# [Exercise objective]
What you output should match the data below exactly.

--

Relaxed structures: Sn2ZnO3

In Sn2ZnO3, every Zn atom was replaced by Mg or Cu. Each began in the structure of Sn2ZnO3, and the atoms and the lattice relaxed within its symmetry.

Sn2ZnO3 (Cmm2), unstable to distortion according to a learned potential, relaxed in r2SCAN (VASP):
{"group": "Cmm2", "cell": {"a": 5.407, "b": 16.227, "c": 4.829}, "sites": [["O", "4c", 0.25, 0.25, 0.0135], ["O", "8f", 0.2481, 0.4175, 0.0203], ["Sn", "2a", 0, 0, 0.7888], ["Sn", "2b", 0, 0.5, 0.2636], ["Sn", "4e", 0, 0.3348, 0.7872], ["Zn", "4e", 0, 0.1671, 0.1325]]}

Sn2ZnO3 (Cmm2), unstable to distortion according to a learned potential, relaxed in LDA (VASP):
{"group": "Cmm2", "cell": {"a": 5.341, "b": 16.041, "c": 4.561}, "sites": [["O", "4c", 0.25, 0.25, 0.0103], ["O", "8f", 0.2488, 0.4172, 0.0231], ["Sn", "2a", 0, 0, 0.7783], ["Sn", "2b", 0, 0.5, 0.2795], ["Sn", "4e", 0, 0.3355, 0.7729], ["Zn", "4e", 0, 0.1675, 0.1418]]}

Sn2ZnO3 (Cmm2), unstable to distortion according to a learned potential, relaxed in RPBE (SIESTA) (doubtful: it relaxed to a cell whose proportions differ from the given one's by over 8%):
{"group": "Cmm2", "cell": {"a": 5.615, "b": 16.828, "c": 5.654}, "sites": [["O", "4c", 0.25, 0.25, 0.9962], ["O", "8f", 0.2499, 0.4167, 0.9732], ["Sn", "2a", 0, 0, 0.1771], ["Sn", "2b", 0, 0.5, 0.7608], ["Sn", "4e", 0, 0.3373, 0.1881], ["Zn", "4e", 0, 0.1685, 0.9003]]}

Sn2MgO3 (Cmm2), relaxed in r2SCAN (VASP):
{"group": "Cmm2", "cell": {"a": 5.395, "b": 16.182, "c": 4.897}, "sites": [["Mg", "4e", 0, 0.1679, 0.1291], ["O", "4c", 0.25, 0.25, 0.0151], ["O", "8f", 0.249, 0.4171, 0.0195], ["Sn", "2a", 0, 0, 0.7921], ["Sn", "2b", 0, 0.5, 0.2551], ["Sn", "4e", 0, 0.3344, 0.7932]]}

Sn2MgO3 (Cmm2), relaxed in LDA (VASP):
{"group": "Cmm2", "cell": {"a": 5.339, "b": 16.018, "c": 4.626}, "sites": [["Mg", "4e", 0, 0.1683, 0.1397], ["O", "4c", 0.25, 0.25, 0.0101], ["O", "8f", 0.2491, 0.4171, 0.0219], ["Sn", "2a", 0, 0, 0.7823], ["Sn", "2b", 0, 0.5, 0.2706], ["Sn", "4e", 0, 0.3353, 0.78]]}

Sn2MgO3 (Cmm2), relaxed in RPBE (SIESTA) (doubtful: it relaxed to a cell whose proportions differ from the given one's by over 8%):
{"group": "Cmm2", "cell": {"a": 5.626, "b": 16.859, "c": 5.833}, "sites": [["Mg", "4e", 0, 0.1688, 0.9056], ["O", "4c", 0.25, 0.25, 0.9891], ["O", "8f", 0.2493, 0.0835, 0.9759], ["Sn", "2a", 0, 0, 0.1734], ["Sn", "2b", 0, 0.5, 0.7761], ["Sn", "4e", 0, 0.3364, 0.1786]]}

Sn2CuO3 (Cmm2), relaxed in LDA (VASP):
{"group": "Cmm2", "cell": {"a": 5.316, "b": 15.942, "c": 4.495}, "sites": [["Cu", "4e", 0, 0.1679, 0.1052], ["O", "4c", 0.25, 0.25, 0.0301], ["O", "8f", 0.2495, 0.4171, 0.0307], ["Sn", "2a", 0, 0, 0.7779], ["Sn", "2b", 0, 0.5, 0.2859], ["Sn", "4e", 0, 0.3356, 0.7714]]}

--

# [Exercise solution]
Relaxed structures: Sn2ZnO3

In Sn2ZnO3, every Zn atom was replaced by Mg or Cu. Each began in the structure of Sn2ZnO3, and the atoms and the lattice relaxed within its symmetry.

Sn2ZnO3 (Cmm2), unstable to distortion according to a learned potential, relaxed in r2SCAN (VASP):
{"group": "Cmm2", "cell": {"a": 5.407, "b": 16.227, "c": 4.829}, "sites": [["O", "4c", 0.25, 0.25, 0.0135], ["O", "8f", 0.2481, 0.4175, 0.0203], ["Sn", "2a", 0, 0, 0.7888], ["Sn", "2b", 0, 0.5, 0.2636], ["Sn", "4e", 0, 0.3348, 0.7872], ["Zn", "4e", 0, 0.1671, 0.1325]]}

Sn2ZnO3 (Cmm2), unstable to distortion according to a learned potential, relaxed in LDA (VASP):
{"group": "Cmm2", "cell": {"a": 5.341, "b": 16.041, "c": 4.561}, "sites": [["O", "4c", 0.25, 0.25, 0.0103], ["O", "8f", 0.2488, 0.4172, 0.0231], ["Sn", "2a", 0, 0, 0.7783], ["Sn", "2b", 0, 0.5, 0.2795], ["Sn", "4e", 0, 0.3355, 0.7729], ["Zn", "4e", 0, 0.1675, 0.1418]]}

Sn2ZnO3 (Cmm2), unstable to distortion according to a learned potential, relaxed in RPBE (SIESTA) (doubtful: it relaxed to a cell whose proportions differ from the given one's by over 8%):
{"group": "Cmm2", "cell": {"a": 5.615, "b": 16.828, "c": 5.654}, "sites": [["O", "4c", 0.25, 0.25, 0.9962], ["O", "8f", 0.2499, 0.4167, 0.9732], ["Sn", "2a", 0, 0, 0.1771], ["Sn", "2b", 0, 0.5, 0.7608], ["Sn", "4e", 0, 0.3373, 0.1881], ["Zn", "4e", 0, 0.1685, 0.9003]]}

Sn2MgO3 (Cmm2), relaxed in r2SCAN (VASP):
{"group": "Cmm2", "cell": {"a": 5.395, "b": 16.182, "c": 4.897}, "sites": [["Mg", "4e", 0, 0.1679, 0.1291], ["O", "4c", 0.25, 0.25, 0.0151], ["O", "8f", 0.249, 0.4171, 0.0195], ["Sn", "2a", 0, 0, 0.7921], ["Sn", "2b", 0, 0.5, 0.2551], ["Sn", "4e", 0, 0.3344, 0.7932]]}

Sn2MgO3 (Cmm2), relaxed in LDA (VASP):
{"group": "Cmm2", "cell": {"a": 5.339, "b": 16.018, "c": 4.626}, "sites": [["Mg", "4e", 0, 0.1683, 0.1397], ["O", "4c", 0.25, 0.25, 0.0101], ["O", "8f", 0.2491, 0.4171, 0.0219], ["Sn", "2a", 0, 0, 0.7823], ["Sn", "2b", 0, 0.5, 0.2706], ["Sn", "4e", 0, 0.3353, 0.78]]}

Sn2MgO3 (Cmm2), relaxed in RPBE (SIESTA) (doubtful: it relaxed to a cell whose proportions differ from the given one's by over 8%):
{"group": "Cmm2", "cell": {"a": 5.626, "b": 16.859, "c": 5.833}, "sites": [["Mg", "4e", 0, 0.1688, 0.9056], ["O", "4c", 0.25, 0.25, 0.9891], ["O", "8f", 0.2493, 0.0835, 0.9759], ["Sn", "2a", 0, 0, 0.1734], ["Sn", "2b", 0, 0.5, 0.7761], ["Sn", "4e", 0, 0.3364, 0.1786]]}

Sn2CuO3 (Cmm2), relaxed in LDA (VASP):
{"group": "Cmm2", "cell": {"a": 5.316, "b": 15.942, "c": 4.495}, "sites": [["Cu", "4e", 0, 0.1679, 0.1052], ["O", "4c", 0.25, 0.25, 0.0301], ["O", "8f", 0.2495, 0.4171, 0.0307], ["Sn", "2a", 0, 0, 0.7779], ["Sn", "2b", 0, 0.5, 0.2859], ["Sn", "4e", 0, 0.3356, 0.7714]]}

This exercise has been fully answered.